NOBODY LIKES to be rejected. It is an innate need for us to be accepted, appreciated, and valued by other people. It’s one of the reasons why there’s awarding ceremonies, recognition days, and ‘best’ and ‘most outstanding’ titles that the world societies give to deserving individuals.

But we’ve all gone through it or faced it. A simple job interview maybe weeks or months after school or college graduation. By then, with all the might that we have, we faced men and women in suits, ties, and leather shoes. It’s no longer a joke. Everything’s real and we’ve got to cope or else we’ll be left behind in life.

Come to think of it. For more than a decade, we’ve unconsciously prepared for this momentous event. Yes, we want to be successful, to earn money, to buy everything that we want. We want to enjoy, be in a more comfortable position, and sip hot green tea in an island in the Pacific. We crave for meaning among the millions of things around us. But nobody told us the Dos and Don’ts in an interview.

Hearts pumping. Sweats everywhere. Minds juggling.

What are your weaknesses? How about your strengths? Where do you see yourself 5 years from now? What is your greatest achievement? Why do you want to work here? Why should we hire you?

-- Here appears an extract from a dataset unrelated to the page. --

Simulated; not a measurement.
{"formula": "Rb2CuAgH4", "space_group": "Fddd", "property": "refractive index and optical absorption", "method": {"name": "r²SCAN by independent particles, moved to HSE06's gap, without excitons, local fields, phonons or spin–orbit coupling", "program": "dft", "known_error": "In our tests on 54 crystals with direct gaps over 1.2 eV, it missed the refractive index measured below the gap by 3% on average, while Abbe numbers were about a quarter too high, and absorption near the edge was often only half the measured."}, "notes": ["The onsets share the error of HSE06's gap. In our tests on 80 compounds of Cu or Ag, HSE06 missed the measured gap by 0.35 eV on average, and was usually too narrow.", "Coordinates of k are in the reciprocal axes of the conventional cell.", "The remaining notes are on the crystal's structure and ground state.", "The gap in r²SCAN is typically 20 to 30% too narrow, by our tests."], "structure": {"origin_choice": 2, "cell": {"a": 4.963, "b": 11.633, "c": 21.104}, "sites": [["Rb", "16g", 0.125, 0.125, 0.452], ["Cu", "8a", 0.125, 0.125, 0.125], ["Ag", "8b", 0.125, 0.125, 0.625], ["H", "32h", 0.0884, 0.2923, 0.3322]], "relaxed_in": "r²SCAN", "starting_structure": "a calculated one from the Alexandria database"}, "values": {"refractive_index_at_long_wavelengths": 1.95, "electronic_permittivity": 3.8, "refractive_index_at_589_nm": 2.08, "refractive_index_at_589_nm_by_polarisation": {"along a": 2.36, "along b": 1.94, "along c": 1.92}, "birefringence_at_long_wavelengths": 0.289, "birefringence_at_589_nm": 0.435, "abbe_number": null, "onset_of_direct_absorption_at_1_per_μm_eV": 2.71, "onset_above_band_gap_eV": 0.15, "onset_of_direct_absorption_at_10_per_μm_eV": 3.25, "direct_absorption_at_589_nm_per_μm": 0, "efficiency_of_an_ideal_solar_cell_0.5_μm_thick_by_direct_absorption_percent": 9.1}, "ground_state": {"method": "r²SCAN", "program": "dft", "energy_above_hull_meV_per_atom": 20, "magnetic_order": "none"}, "notes_on_the_results": {"notes": ["Every transition is moved up by 0.65 eV, which makes the least direct gap 2.55 eV, as in HSE06. That is also its band gap.", "The transition across r²SCAN's least direct gap, at a point near k = (0.49, 0.01, 0), is weak: its Kane energy 2|p|²/m is 0.35 eV, as a mean over polarisations (1.1 along a, 0.00 along b and 0.00 along c). That is summed over the 2 transitions within about 0.03 eV of the lowest. The first transition at that point whose mean Kane energy is 1 eV or more lies 0.26 eV higher.", "Some polarisation reaches 1 per μm at 2.58 eV, and at 3.33 eV all of them do, a spread of 0.75 eV. By axis, it is first reached at 2.58 eV along a, 3.33 eV along b and 3.19 eV along c.", "Up to 10 eV, the mean ε₂, smoothed by 0.1 eV, has a peak of 4.7 at 4.8 eV.", "The mean index rises by 0.1650 from 656 to 486 nm, for an Abbe number of 6.6, which doesn't count, since the crystal absorbs at or near those wavelengths.", "Sunlight (AM1.5G) offers 5.6 mA/cm² above the band gap of 2.55 eV, of which a film 500 nm thick on a mirror, with no reflection at its front, absorbs 4.4. With only the radiative loss of a perfect absorber with that gap, a film's efficiency would be 9.1%."]}, "run_times": {"this_property": ["HSE06 single point with band energies (16 atoms, 40 k-points, bands at 2 k-points): 11 s on 16 vCPUs (AMD EPYC).", "r²SCAN single point with independent-particle optics (16 atoms, 81 k-points, 120 bands, k·p interpolation between the k-points): 72 s on 4 vCPUs (Intel Xeon).", "r²SCAN single point with independent-particle optics (16 atoms, 81 k-points, 1 k-point for the optics, 26 empty bands): 23 s on 4 vCPUs (Intel Xeon).", "Together these used 9.3 vCPU-minutes."]}}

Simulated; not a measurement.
{"formula": "CuCdVO4", "space_group": "Cmcm", "property": "effective masses", "method": {"name": "r²SCAN without spin–orbit coupling or phonons, as the bare bands' conductivity masses, averaged over each edge's carriers at 300 K", "program": "The DFT code and BoltzTraP2 26.3.1"}, "notes": ["A carrier's mass is the harmonic mean over directions.", "The distance to the next band is the least at one k-point, among the states within 0.1 eV of the edge.", "Coordinates of k are in the reciprocal axes of the conventional cell.", "The remaining notes are on the crystal's structure and ground state.", "r²SCAN binds monovalent Cu in oxides too weakly against divalent Cu and the metal, by about 0.1 eV for each Cu atom in our test against measurement. So it makes Cu₂O unstable against CuO and Cu, though the real one is stable.", "r²SCAN puts Cu's and Ag's filled d levels too high, so such a compound's gap is typically 0.8 to 1.5 eV too narrow, and can close."], "caution": "Some of these results are doubtful; see the notes after them.", "values": {"electron_mass_mₑ": 7.7, "electron_masses_by_direction_mₑ": {"along c": 3.6, "along a": 13, "along b": 29}, "electron_density_of_states_mass_mₑ": 9.5, "effective_density_of_conduction_states_at_300_K_per_cm3": 7.4e+20, "conduction_bottom_at": "Γ", "distance_to_the_next_conduction_band_eV": 0.09, "hole_mass_mₑ": 2.1, "hole_masses_by_direction_mₑ": {"along b": 1.6, "along c": 1.7, "along a": 4.0}, "hole_density_of_states_mass_mₑ": 3.3, "effective_density_of_valence_states_at_300_K_per_cm3": 1.5e+20, "valence_top_at": "near k = (0, 1, 0.3)", "distance_to_the_next_valence_band_eV": 0.06}, "structure": {"cell": {"a": 5.982, "b": 8.996, "c": 6.492}, "sites": [["Cu", "4c", 0, 0.3075, 0.25], ["Cd", "4a", 0, 0, 0], ["V", "4c", 0, 0.6344, 0.25], ["O", "8f", 0, 0.2585, 0.5323], ["O", "8g", 0.2333, 0.5174, 0.25]], "relaxed_in": "r²SCAN", "starting_structure": "a measured one from the Crystallography Open Database"}, "ground_state": {"method": "r²SCAN", "program": "dft", "energy_above_hull_meV_per_atom": 27, "magnetic_order": "none"}, "notes_on_the_results": {"notes": ["The gap of these bands, 1.19 eV, is well under HSE06's with spin–orbit coupling, 2.33, so their edges may be other states than the real ones, or have other shapes."], "on_the_method": {"known_error": "We have no test on bands as narrow as its electrons', whose masses depend strongly on the functional, and whose real carriers often hop as small polarons."}}, "run_times": {"this_property": ["r²SCAN single point with band energies (14 atoms, 48 k-points, bands at 60 k-points): 17 s on 4 vCPUs (AMD EPYC).", "r²SCAN single point with band energies, 5 runs (14 atoms, 48 k-points): from 11 s (bands at 252 k-points) to 16 s (bands at 320 k-points) on 16 vCPUs (AMD EPYC), summing to 65 s.", "BoltzTraP2, band interpolation and Boltzmann transport (14 atoms, 6 bands, 739 irreducible k-points): 27 s on 4 vCPUs (AMD EPYC).", "Together these used 20 vCPU-minutes."]}}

In a one-click-please-answer-me-now world where Google is at the top of the food chain in technology, it is expected that one can easily answer the questions cited. But no, it’s not the case. Because some of us memorize what we’ve got to say for the Big Day, we forget the essentials why managers and executives sit down to talk to us (some do it over Skype or through a telephone call). One can easily sense if the provided was based on a script in a computer or smartphone somewhere. The interviewers are not dumb to fail in measuring you up. Interviews happen to gauge you, your values, your virtues, your principles, your outlook, and you, the whole package. Accepting you means saying yes to a future that they cannot foresee with your talents and capabilities. It’s a form of investment.

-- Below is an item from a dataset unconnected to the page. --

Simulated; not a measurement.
{"formula": "Cs2NbOF5", "space_group": "I4mm", "property": "refractive index and optical absorption", "method": {"name": "r²SCAN by independent particles, moved to HSE06's gap, without excitons, local fields, phonons or spin–orbit coupling", "program": "dft", "known_error": "In our tests on 54 crystals with direct gaps over 1.2 eV, it missed the refractive index measured below the gap by 3% on average, while Abbe numbers were about a quarter too high, and absorption near the edge was often only half the measured."}, "notes": ["The onsets share the error of HSE06's gap. In our tests on 35 oxides of early transition metals to which it gave over 4 eV, HSE06's gap was always wider than the measured one, mostly an edge of absorption, by 1.0 eV on average.", "Coordinates of k are in the reciprocal axes of the conventional cell.", "The remaining notes are on the crystal's structure and ground state.", "In a wide-gap oxide of Ti, V, Nb, Ta, Mo or W, the gap in r²SCAN is typically 0 to 15% below the measured edge of absorption, by our tests."], "caution": "Some of these results are doubtful; see the notes after them.", "structure": {"cell": {"a": 6.326, "c": 9.729}, "sites": [["Cs", "4b", 0, 0.5, 0], ["Nb", "2a", 0, 0, 0.2434], ["O", "2a", 0, 0, 0.0628], ["F", "2a", 0, 0, 0.458], ["F", "8c", 0.2172, 0.2172, 0.2646]], "relaxed_in": "r²SCAN", "starting_structure": "a calculated one from the Alexandria database"}, "values": {"refractive_index_at_long_wavelengths": 1.54, "electronic_permittivity": 2.36, "refractive_index_at_589_nm": 1.55, "refractive_index_at_589_nm_by_polarisation": {"across c": 1.52, "along c": 1.61}, "birefringence_at_long_wavelengths": 0.089, "birefringence_at_589_nm": 0.096, "abbe_number": 59, "onset_of_direct_absorption_at_1_per_μm_eV": 6.49, "onset_above_band_gap_eV": 0.09, "onset_of_direct_absorption_at_10_per_μm_eV": 7.48, "direct_absorption_at_589_nm_per_μm": 0, "efficiency_of_an_ideal_solar_cell_0.5_μm_thick_by_direct_absorption_percent": 0.0}, "ground_state": {"method": "r²SCAN", "program": "dft", "energy_above_hull_meV_per_atom": 7, "magnetic_order": "none"}, "notes_on_the_results": {"notes": ["Every transition is moved up by 1.31 eV, which makes the least direct gap 6.40 eV, as in HSE06. That is also its band gap, to within 0.02 eV.", "The transition across r²SCAN's least direct gap, at a point near k = (0.15, 0.15, 0), is forbidden or nearly so: its Kane energy 2|p|²/m is under 0.01 eV. The first transition at that point whose mean Kane energy is 1 eV or more lies 1.15 eV higher.", "Some polarisation reaches 1 per μm at 6.47 eV, but from 6.63 to 7.23 eV none does, and only at 7.33 eV do they all. By axis, it is first reached at 6.47 eV across c and 7.33 eV along c. In between, the strongest absorption falls back to 0.00 per μm, at 6.96 eV.", "Up to 13 eV, the mean ε₂, smoothed by 0.1 eV, has 7 peaks, of which the lowest in energy and the most prominent are 4.4 at 7.6 eV, 3.6 at 8.2 eV, 1.8 at 9.3 eV and 3.1 at 12.0 eV.", "A weaker band lies below the main absorption, and the onset at 1 per μm may be either's."]}, "run_times": {"this_property": ["HSE06 single point with band energies (9 atoms, 3×3×3 k-mesh, bands at 6 k-points): 11 s on 16 vCPUs (Intel Xeon).", "r²SCAN single point with independent-particle optics (9 atoms, 5×5×5 k-mesh, 79 bands, k·p interpolation between the k-points): 58 s on 4 vCPUs (Intel Xeon).", "r²SCAN single point with independent-particle optics (9 atoms, 5×5×5 k-mesh, 1 k-point for the optics, 27 empty bands): 18 s on 4 vCPUs (Intel Xeon).", "Together these used 8.0 vCPU-minutes."]}}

Failing an interview happens. It happens to those who are not qualified or to those who did not prepare: being oblivious, not following the dress code, being impolite, unorganized resume, missing documents, wandering mind. To be accepted and appreciated and valued is something that we all long for. But first, we should ask: Do I really want this? Did I make the necessary preparations? Can I imagine myself working in this corporation, company, or entity?

It is not easy to pass an interview. But if you’re chosen and if you’re deserving of a nod, of a yes, of the opportunity, expect that you’ll exit the door with a smile on your face or you’ll wave goodbye at the person on the other side of the screen with gratitude in your heart.

10. Impromptu hosting

“You have to be sensitive to their needs like a mother to her child; be aware when to emphasize your thoughts and ideas.”

HAVE YOU ever been asked to be the instant host of an event?  Well, it’s thrilling. But if it’s in your blood, you should always be ready. It should not be a burden to you.

It brings a different feeling whenever you stand in front of a lot of people. Their eyes are glued to you. Their ears and minds waiting for your every move and instruction. It’s about being in control and a catalyst for laughter to surface in a room of desserts and awards.

Conjunctions are essential; witty lines are required. As the life of the show, you must have a mastery of what’s supposed to happen next. But as an impromptu host, the challenge is tenfold. You have to gather in less than 2 minutes all of the information that you can get. You have to familiarize yourself with the kind of audience you have: their likes and dislikes, their inhibitions, the limits in culture and religion. Or else, you’ll fail without you knowing it. You have to be sensitive to their needs like a mother to her child; be aware when to emphasize your thoughts and ideas. Timing is a valuable commodity; facial expression matters.

After all, hosting is acting. It’s a performance for the audience to have a good time, to enjoy and forget some sections of their lives. Yes, even if you’re notified shortly by your boss while sitting next to her in between your sessions with your mud pie topped with vanilla ice cream.